## EXERCISE DIRECTIONS
Output, word for word, the lines of this listing that fall between the line with "Hf₂Zn₃In in Fmmm, no." and the line with "Ti4RuCu (P4/mmm); r²SCAN;", counting both of those lines, and no others.

## SUPPLIED INFORMATION
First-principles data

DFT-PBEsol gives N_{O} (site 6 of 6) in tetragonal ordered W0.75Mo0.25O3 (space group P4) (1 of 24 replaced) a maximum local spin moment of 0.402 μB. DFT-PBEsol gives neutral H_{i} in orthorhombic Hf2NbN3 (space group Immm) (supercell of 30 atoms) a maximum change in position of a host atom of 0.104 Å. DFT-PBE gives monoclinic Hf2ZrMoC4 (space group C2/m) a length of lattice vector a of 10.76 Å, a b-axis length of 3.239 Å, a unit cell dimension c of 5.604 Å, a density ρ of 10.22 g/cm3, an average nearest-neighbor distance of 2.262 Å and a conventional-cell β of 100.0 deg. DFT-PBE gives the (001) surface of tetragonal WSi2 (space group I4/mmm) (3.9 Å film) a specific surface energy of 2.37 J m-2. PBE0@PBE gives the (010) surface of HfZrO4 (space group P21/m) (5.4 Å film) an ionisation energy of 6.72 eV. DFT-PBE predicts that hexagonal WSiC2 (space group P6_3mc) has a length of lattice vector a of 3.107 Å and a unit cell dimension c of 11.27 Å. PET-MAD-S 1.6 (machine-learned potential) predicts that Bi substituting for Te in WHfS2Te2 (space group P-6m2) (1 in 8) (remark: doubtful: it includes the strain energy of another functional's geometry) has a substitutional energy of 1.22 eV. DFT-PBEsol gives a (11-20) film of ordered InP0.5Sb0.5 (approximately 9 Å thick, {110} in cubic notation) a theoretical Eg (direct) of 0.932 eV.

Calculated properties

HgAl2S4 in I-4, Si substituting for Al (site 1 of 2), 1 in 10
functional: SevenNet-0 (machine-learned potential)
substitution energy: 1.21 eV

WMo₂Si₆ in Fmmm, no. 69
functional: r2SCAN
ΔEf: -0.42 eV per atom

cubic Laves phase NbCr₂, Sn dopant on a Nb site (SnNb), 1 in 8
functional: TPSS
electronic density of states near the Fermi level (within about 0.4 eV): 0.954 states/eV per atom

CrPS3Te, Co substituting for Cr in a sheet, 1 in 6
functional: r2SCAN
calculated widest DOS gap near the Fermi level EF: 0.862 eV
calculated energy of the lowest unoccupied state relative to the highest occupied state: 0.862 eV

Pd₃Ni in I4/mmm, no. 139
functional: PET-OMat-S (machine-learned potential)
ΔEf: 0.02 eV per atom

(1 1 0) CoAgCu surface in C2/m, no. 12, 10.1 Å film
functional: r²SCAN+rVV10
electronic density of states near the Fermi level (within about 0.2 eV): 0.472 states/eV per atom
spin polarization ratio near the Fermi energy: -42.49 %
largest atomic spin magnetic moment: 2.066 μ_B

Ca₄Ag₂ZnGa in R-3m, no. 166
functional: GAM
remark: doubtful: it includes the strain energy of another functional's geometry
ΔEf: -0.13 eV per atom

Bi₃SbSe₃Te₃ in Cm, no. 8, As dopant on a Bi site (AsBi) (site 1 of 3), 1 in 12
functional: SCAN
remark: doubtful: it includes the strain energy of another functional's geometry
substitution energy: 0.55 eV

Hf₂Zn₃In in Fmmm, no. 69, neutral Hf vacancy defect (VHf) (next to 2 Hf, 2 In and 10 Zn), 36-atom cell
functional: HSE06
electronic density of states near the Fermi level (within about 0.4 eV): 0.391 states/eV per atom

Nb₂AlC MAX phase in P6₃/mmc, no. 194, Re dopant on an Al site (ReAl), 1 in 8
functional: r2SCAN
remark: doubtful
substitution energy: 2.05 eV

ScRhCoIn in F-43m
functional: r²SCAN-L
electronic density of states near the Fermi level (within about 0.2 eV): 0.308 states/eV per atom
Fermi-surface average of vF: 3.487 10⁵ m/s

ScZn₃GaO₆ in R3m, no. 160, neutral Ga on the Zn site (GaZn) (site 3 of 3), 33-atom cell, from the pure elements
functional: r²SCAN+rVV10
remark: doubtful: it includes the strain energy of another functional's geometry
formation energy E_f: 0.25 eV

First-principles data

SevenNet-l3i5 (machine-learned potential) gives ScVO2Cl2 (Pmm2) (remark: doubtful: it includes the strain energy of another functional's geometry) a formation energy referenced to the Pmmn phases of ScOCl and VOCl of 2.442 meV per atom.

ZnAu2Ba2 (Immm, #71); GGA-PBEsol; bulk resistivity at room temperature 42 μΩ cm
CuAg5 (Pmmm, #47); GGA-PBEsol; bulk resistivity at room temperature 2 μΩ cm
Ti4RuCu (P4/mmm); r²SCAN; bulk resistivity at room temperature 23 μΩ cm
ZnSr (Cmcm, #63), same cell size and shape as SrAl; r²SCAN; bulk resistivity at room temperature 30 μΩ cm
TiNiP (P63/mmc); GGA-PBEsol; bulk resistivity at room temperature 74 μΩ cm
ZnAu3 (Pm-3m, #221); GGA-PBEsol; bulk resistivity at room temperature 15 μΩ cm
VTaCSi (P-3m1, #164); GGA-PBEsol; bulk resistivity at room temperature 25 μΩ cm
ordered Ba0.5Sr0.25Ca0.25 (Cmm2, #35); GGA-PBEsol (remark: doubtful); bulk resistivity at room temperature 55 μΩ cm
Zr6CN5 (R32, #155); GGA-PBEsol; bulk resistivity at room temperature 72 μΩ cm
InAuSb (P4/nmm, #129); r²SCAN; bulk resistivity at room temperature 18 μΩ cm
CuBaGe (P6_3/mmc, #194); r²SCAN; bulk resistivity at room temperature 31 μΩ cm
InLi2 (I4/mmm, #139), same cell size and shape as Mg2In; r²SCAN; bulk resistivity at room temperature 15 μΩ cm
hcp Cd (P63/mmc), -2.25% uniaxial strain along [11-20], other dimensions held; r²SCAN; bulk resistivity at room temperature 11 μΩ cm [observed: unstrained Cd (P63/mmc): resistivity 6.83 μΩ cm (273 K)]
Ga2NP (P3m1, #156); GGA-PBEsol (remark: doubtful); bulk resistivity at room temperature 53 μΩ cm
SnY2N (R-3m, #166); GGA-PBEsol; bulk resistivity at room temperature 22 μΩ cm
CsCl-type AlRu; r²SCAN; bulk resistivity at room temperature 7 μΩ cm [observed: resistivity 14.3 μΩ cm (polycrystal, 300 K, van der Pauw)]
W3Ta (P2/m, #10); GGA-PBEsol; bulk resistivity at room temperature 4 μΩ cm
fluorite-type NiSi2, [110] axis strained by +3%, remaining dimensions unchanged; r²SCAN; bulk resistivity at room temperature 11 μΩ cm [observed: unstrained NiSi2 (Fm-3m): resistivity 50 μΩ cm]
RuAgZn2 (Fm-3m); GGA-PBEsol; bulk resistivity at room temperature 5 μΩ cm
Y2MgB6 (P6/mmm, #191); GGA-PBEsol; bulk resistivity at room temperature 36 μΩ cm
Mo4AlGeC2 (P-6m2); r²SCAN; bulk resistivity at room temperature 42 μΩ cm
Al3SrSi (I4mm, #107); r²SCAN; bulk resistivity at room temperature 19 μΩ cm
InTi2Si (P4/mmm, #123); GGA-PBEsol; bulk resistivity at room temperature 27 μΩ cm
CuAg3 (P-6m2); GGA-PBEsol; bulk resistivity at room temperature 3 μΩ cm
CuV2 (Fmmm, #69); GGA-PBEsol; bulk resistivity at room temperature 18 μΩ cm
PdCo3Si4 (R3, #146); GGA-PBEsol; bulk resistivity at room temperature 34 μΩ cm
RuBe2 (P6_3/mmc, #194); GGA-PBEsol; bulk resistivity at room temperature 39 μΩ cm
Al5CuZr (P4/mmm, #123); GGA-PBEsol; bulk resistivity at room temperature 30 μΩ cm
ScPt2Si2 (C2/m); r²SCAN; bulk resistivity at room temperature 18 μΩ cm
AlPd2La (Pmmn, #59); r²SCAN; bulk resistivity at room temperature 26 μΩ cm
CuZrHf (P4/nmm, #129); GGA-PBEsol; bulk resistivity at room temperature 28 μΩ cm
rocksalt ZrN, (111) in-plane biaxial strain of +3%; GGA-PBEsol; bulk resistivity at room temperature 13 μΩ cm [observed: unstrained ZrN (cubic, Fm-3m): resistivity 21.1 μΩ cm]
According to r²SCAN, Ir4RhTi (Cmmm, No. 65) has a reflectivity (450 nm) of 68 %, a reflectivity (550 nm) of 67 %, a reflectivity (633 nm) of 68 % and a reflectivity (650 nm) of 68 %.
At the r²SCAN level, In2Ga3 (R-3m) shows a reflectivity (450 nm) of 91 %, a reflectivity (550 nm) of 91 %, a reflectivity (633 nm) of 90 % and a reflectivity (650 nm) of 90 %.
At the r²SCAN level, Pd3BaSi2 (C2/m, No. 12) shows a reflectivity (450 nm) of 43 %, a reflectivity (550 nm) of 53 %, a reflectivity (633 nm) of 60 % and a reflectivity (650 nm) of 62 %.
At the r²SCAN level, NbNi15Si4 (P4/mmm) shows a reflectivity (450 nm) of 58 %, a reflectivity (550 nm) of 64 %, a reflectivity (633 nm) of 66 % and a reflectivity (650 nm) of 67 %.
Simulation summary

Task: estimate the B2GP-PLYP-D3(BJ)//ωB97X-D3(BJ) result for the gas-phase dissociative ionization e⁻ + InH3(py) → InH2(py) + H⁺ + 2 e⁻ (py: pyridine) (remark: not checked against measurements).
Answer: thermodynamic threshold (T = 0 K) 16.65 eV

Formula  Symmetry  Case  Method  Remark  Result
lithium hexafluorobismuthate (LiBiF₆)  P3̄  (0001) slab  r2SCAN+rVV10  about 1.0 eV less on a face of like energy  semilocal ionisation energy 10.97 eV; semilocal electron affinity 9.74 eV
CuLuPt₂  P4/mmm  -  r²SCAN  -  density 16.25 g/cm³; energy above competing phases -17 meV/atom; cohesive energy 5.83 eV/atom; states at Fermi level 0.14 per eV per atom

* * *

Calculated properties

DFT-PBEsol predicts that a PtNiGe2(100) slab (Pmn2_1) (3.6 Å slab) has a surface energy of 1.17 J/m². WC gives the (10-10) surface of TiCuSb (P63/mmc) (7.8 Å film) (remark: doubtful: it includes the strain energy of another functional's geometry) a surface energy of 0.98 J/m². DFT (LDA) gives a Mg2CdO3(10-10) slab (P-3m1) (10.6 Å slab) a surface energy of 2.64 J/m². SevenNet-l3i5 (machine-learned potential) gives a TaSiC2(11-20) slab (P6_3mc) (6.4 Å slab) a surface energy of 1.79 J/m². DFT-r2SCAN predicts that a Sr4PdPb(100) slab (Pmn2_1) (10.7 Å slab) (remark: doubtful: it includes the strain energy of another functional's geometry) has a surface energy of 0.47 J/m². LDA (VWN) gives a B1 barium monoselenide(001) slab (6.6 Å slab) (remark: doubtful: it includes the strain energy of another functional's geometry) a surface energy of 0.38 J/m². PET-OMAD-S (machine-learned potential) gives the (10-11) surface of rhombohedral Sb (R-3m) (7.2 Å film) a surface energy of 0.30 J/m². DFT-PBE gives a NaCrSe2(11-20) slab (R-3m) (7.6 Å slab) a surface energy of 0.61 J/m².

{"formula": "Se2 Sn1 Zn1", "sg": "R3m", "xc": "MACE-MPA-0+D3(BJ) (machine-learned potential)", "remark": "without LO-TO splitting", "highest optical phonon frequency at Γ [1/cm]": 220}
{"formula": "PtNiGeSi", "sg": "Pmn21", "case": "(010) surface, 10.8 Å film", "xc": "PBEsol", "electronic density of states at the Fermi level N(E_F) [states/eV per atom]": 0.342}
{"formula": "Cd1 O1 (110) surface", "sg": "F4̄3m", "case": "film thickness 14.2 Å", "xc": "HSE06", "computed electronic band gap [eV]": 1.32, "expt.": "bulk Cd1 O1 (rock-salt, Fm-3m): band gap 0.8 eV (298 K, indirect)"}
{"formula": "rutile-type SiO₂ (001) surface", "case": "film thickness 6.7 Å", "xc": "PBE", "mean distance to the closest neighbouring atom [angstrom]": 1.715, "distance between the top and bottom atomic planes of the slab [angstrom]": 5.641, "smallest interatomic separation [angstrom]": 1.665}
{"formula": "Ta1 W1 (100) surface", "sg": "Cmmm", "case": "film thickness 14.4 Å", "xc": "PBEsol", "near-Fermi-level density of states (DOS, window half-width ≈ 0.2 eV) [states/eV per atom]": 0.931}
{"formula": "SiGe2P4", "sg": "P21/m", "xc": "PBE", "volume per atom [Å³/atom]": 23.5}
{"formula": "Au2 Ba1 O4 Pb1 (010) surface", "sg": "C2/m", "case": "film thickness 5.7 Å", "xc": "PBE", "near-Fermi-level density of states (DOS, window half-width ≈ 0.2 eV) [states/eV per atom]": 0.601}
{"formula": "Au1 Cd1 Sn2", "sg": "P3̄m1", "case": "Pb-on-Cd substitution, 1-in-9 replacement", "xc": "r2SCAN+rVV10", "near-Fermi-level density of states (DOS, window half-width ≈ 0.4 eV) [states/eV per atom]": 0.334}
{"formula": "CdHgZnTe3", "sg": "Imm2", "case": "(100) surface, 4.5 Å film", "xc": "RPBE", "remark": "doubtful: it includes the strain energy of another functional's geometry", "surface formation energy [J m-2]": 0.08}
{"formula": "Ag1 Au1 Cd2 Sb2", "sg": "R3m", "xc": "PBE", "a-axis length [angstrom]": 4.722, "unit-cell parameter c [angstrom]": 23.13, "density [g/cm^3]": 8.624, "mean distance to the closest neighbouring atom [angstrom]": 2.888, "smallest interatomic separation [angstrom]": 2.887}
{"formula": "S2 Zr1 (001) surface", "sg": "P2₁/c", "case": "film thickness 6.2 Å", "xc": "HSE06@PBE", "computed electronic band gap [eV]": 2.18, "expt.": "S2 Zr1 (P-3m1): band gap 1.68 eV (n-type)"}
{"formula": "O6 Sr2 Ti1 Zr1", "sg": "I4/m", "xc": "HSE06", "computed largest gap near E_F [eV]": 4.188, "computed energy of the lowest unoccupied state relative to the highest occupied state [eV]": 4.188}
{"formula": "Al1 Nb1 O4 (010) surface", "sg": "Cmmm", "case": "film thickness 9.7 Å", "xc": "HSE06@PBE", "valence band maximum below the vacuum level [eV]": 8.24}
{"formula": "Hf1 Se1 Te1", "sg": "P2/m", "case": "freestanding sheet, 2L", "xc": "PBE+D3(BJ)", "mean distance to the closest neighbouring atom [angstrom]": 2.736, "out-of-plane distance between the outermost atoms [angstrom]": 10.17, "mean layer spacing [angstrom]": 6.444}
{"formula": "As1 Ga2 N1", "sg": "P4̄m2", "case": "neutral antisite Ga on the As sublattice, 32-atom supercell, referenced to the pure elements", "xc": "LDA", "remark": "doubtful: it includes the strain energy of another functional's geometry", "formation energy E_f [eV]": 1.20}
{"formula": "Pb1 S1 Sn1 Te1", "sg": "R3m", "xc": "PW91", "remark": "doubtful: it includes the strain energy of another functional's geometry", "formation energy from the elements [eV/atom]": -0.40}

## RESULT OF THIS TASK
Hf₂Zn₃In in Fmmm, no. 69, neutral Hf vacancy defect (VHf) (next to 2 Hf, 2 In and 10 Zn), 36-atom cell
functional: HSE06
electronic density of states near the Fermi level (within about 0.4 eV): 0.391 states/eV per atom

Nb₂AlC MAX phase in P6₃/mmc, no. 194, Re dopant on an Al site (ReAl), 1 in 8
functional: r2SCAN
remark: doubtful
substitution energy: 2.05 eV

ScRhCoIn in F-43m
functional: r²SCAN-L
electronic density of states near the Fermi level (within about 0.2 eV): 0.308 states/eV per atom
Fermi-surface average of vF: 3.487 10⁵ m/s

ScZn₃GaO₆ in R3m, no. 160, neutral Ga on the Zn site (GaZn) (site 3 of 3), 33-atom cell, from the pure elements
functional: r²SCAN+rVV10
remark: doubtful: it includes the strain energy of another functional's geometry
formation energy E_f: 0.25 eV

First-principles data

SevenNet-l3i5 (machine-learned potential) gives ScVO2Cl2 (Pmm2) (remark: doubtful: it includes the strain energy of another functional's geometry) a formation energy referenced to the Pmmn phases of ScOCl and VOCl of 2.442 meV per atom.

ZnAu2Ba2 (Immm, #71); GGA-PBEsol; bulk resistivity at room temperature 42 μΩ cm
CuAg5 (Pmmm, #47); GGA-PBEsol; bulk resistivity at room temperature 2 μΩ cm
Ti4RuCu (P4/mmm); r²SCAN; bulk resistivity at room temperature 23 μΩ cm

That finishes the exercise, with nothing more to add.